* [DOCUMENT SECTION]:
Kill-switch / Circuit-breaker · Principles

Why it matters for agentic AI

Every automated system needs an emergency stop. What makes the agent case structurally different is that the thing being stopped has agency. It may reason about its own shutdown, it may hold state that a simple process kill would destroy, it may be distributed across sub-agents that continue acting after the orchestrator is stopped, and its identity credentials may outlive the process that holds them. The kill switch is the operational implementation of Safe Interruptibility, the theoretical property that an agent can always be safely halted regardless of its current reasoning. A kill switch that is merely an API-key revocation fails as soon as the agent can mint new keys. A kill switch that terminates the process fails to stop sub-agents and destroys forensic evidence. A kill switch that is a flag the agent can read can be reasoned around. Getting this right is not a detail; it is what makes every other control recoverable when it fails.

* [REQUIRED WORK]: According to the kill-switch text, when does a kill switch that is merely an API-key revocation fail?

* [RECORDS SUPPLIED]:
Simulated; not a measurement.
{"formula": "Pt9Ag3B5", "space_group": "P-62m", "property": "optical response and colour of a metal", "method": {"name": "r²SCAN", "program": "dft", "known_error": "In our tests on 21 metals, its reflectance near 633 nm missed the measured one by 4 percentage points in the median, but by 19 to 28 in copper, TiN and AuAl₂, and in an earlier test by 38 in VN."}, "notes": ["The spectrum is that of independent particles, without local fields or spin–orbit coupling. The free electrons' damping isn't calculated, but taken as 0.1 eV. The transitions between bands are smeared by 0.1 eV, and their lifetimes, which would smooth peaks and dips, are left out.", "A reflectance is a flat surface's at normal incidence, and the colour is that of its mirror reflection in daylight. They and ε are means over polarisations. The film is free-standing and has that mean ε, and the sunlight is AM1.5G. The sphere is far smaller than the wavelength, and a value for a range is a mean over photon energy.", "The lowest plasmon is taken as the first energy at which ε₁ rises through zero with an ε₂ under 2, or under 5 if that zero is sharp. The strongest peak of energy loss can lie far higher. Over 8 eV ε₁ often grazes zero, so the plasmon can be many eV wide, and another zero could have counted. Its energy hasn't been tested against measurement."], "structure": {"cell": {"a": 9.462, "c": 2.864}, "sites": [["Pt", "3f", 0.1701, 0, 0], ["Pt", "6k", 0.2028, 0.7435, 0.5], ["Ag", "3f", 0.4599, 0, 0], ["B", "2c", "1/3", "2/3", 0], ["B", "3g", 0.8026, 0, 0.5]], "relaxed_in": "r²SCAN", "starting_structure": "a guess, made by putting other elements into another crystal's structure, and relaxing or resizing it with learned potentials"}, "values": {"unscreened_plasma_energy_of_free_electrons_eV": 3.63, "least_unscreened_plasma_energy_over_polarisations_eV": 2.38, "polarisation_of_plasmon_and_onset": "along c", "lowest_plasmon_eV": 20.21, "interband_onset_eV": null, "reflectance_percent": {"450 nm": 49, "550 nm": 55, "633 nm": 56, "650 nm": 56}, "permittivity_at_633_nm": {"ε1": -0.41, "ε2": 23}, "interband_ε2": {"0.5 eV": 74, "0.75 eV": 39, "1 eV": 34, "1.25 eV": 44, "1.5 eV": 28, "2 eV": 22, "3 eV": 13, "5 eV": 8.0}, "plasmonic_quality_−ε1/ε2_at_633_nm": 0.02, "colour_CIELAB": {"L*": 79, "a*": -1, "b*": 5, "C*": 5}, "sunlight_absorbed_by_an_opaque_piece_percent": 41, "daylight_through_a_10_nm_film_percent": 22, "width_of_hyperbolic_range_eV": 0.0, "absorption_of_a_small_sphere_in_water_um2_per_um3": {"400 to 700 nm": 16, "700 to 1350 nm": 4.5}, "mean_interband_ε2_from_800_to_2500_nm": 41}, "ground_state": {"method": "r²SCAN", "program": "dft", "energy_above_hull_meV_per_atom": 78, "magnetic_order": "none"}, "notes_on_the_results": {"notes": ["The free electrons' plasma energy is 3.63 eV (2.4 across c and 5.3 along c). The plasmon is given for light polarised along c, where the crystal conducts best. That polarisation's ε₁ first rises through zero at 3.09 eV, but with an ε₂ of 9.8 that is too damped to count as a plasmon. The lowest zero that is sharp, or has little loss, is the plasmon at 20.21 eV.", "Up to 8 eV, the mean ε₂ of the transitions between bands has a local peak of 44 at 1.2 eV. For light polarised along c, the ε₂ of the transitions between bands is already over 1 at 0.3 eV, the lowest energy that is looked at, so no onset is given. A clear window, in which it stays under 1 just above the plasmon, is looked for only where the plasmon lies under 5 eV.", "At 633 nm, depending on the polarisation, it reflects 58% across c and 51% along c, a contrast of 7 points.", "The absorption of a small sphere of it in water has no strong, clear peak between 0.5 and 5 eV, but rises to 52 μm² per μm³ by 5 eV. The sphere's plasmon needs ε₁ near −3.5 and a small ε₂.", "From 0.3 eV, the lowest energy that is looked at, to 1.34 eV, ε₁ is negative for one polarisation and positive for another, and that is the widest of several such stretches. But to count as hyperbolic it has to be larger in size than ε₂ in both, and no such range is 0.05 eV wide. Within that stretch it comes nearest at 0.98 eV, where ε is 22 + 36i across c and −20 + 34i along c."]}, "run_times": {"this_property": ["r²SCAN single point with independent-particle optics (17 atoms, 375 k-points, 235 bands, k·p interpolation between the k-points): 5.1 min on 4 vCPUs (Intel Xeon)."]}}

--

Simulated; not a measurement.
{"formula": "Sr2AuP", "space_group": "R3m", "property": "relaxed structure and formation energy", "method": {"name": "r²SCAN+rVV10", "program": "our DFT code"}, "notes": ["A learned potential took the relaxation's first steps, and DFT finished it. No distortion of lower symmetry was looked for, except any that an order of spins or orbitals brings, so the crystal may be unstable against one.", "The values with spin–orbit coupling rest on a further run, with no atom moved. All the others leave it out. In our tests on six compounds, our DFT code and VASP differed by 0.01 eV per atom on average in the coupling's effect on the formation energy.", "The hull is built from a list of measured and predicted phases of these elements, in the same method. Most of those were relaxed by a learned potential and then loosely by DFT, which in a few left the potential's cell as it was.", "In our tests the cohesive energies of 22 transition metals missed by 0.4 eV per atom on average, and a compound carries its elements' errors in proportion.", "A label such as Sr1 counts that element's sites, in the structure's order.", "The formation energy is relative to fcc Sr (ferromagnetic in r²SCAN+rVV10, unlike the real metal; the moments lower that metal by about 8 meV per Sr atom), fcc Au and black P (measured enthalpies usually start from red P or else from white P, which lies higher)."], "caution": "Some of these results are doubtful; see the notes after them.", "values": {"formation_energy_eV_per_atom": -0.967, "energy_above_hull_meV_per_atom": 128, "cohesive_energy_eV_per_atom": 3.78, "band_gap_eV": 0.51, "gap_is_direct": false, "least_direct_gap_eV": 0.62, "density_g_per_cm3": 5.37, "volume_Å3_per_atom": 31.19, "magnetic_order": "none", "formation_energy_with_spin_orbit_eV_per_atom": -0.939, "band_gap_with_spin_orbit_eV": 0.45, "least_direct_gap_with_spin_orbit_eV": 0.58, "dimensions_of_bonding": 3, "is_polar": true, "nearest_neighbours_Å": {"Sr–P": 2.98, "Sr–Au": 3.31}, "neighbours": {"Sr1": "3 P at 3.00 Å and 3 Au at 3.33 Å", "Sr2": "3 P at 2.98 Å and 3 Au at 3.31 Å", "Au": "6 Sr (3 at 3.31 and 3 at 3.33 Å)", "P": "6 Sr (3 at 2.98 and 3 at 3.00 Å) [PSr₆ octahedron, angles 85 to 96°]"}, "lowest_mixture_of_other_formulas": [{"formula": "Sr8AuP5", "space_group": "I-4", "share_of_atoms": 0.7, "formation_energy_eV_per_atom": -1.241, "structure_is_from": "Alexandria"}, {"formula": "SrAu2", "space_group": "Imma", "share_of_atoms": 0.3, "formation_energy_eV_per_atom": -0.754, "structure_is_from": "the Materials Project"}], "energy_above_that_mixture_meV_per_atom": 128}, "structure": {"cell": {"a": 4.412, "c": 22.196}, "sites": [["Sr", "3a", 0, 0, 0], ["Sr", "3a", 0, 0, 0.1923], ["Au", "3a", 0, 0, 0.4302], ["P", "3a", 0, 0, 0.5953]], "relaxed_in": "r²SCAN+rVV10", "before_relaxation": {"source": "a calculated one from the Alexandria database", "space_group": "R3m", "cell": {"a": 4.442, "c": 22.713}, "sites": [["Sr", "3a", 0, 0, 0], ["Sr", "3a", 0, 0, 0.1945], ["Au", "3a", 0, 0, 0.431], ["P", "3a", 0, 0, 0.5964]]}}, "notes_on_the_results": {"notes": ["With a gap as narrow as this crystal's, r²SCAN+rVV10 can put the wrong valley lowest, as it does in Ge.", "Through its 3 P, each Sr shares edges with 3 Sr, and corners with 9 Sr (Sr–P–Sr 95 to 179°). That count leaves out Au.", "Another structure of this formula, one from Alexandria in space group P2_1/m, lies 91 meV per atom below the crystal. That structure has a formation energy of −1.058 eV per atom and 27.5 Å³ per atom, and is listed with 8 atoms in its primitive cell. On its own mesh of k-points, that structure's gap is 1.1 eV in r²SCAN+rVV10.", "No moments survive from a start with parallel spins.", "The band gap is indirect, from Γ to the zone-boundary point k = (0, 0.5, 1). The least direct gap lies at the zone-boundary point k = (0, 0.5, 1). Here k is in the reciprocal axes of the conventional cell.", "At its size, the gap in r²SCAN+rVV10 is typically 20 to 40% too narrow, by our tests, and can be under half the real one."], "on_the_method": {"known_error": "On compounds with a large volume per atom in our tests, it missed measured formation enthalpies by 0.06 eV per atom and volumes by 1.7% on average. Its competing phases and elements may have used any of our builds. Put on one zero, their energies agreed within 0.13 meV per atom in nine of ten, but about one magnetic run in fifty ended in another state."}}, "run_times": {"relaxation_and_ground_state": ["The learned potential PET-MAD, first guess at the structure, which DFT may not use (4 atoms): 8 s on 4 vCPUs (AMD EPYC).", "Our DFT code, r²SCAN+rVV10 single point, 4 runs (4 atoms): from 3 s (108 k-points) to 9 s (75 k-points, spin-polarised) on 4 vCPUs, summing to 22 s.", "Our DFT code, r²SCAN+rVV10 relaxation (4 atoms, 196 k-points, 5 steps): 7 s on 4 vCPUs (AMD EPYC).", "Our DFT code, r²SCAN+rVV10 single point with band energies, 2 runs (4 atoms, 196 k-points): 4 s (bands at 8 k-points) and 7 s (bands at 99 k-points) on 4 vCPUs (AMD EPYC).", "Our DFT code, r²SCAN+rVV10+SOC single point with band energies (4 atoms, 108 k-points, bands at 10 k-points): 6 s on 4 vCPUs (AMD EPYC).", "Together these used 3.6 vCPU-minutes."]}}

--

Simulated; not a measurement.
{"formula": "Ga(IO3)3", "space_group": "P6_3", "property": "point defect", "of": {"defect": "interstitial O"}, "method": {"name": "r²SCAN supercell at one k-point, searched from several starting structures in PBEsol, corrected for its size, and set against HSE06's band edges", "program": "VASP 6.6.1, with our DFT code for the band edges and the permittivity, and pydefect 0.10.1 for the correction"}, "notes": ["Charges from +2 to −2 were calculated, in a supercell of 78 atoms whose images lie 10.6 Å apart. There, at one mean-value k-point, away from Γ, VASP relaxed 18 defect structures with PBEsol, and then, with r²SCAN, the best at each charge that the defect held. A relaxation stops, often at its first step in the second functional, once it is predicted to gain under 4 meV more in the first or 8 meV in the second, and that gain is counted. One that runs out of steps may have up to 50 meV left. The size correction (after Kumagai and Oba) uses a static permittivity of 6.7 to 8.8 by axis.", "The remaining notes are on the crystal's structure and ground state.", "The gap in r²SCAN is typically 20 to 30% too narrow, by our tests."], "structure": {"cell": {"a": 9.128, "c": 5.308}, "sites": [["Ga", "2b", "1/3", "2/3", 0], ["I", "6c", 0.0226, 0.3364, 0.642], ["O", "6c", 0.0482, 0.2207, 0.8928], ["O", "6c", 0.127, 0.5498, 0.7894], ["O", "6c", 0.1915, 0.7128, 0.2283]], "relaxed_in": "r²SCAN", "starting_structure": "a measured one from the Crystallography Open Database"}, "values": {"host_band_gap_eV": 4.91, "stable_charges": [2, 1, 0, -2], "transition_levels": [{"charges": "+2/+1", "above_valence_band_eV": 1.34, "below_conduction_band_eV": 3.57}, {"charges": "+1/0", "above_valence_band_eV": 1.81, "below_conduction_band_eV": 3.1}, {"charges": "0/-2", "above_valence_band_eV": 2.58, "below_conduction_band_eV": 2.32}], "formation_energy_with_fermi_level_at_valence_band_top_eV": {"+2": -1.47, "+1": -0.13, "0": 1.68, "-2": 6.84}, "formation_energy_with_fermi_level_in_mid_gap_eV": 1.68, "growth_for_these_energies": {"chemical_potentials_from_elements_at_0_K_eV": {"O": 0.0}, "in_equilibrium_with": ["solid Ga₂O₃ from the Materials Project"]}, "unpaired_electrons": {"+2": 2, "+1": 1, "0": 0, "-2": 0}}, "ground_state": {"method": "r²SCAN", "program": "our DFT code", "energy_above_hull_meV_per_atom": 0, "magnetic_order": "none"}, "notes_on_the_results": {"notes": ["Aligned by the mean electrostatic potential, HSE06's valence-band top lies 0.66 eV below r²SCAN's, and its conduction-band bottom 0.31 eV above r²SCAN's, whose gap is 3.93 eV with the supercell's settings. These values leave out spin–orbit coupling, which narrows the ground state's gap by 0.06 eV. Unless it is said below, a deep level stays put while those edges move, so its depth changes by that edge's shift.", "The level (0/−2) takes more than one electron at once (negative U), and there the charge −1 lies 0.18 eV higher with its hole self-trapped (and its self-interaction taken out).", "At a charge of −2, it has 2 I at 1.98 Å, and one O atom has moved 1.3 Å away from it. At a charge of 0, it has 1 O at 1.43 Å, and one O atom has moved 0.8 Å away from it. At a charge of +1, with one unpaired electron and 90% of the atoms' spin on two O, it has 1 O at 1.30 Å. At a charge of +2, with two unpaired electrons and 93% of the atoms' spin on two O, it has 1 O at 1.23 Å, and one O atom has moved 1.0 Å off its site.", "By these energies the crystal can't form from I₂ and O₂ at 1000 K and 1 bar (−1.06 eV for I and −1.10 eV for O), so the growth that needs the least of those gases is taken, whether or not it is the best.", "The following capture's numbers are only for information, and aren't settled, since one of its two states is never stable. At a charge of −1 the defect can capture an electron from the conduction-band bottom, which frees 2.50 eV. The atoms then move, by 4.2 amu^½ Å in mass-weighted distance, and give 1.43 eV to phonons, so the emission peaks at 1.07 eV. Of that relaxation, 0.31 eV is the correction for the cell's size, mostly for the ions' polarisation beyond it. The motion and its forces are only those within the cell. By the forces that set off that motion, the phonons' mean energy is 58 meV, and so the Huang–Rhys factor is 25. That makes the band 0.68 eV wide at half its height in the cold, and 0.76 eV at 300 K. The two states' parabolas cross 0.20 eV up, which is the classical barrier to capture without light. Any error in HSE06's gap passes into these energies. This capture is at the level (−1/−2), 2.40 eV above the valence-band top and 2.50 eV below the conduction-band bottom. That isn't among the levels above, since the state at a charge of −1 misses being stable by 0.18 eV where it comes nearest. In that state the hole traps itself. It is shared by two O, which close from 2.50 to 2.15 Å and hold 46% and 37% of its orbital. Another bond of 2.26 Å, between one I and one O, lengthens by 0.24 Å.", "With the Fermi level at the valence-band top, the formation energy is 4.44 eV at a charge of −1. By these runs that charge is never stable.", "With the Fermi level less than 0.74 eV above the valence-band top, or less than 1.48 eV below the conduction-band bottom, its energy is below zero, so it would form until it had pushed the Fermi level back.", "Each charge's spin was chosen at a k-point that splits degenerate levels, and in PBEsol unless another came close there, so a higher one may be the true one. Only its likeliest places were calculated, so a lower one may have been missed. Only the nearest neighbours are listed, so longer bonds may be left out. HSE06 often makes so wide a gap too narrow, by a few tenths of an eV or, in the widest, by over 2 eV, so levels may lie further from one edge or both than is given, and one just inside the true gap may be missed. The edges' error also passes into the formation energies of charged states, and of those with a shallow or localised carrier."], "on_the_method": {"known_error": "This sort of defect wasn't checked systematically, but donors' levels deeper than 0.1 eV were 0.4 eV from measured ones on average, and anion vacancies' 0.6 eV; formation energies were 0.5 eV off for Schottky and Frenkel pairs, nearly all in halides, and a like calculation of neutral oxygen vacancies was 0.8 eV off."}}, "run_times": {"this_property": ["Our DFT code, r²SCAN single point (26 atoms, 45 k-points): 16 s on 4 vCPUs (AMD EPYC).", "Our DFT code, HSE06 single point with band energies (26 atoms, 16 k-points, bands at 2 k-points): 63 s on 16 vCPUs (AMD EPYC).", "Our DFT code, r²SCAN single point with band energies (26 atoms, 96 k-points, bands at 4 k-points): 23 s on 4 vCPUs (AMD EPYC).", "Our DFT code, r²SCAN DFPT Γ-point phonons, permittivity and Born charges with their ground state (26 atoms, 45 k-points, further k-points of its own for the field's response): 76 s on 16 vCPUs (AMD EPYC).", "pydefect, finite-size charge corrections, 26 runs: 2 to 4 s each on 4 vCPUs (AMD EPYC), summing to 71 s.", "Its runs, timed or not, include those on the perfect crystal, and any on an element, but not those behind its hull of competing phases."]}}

* [EXERCISE RESULT]: As soon as the agent can mint new keys.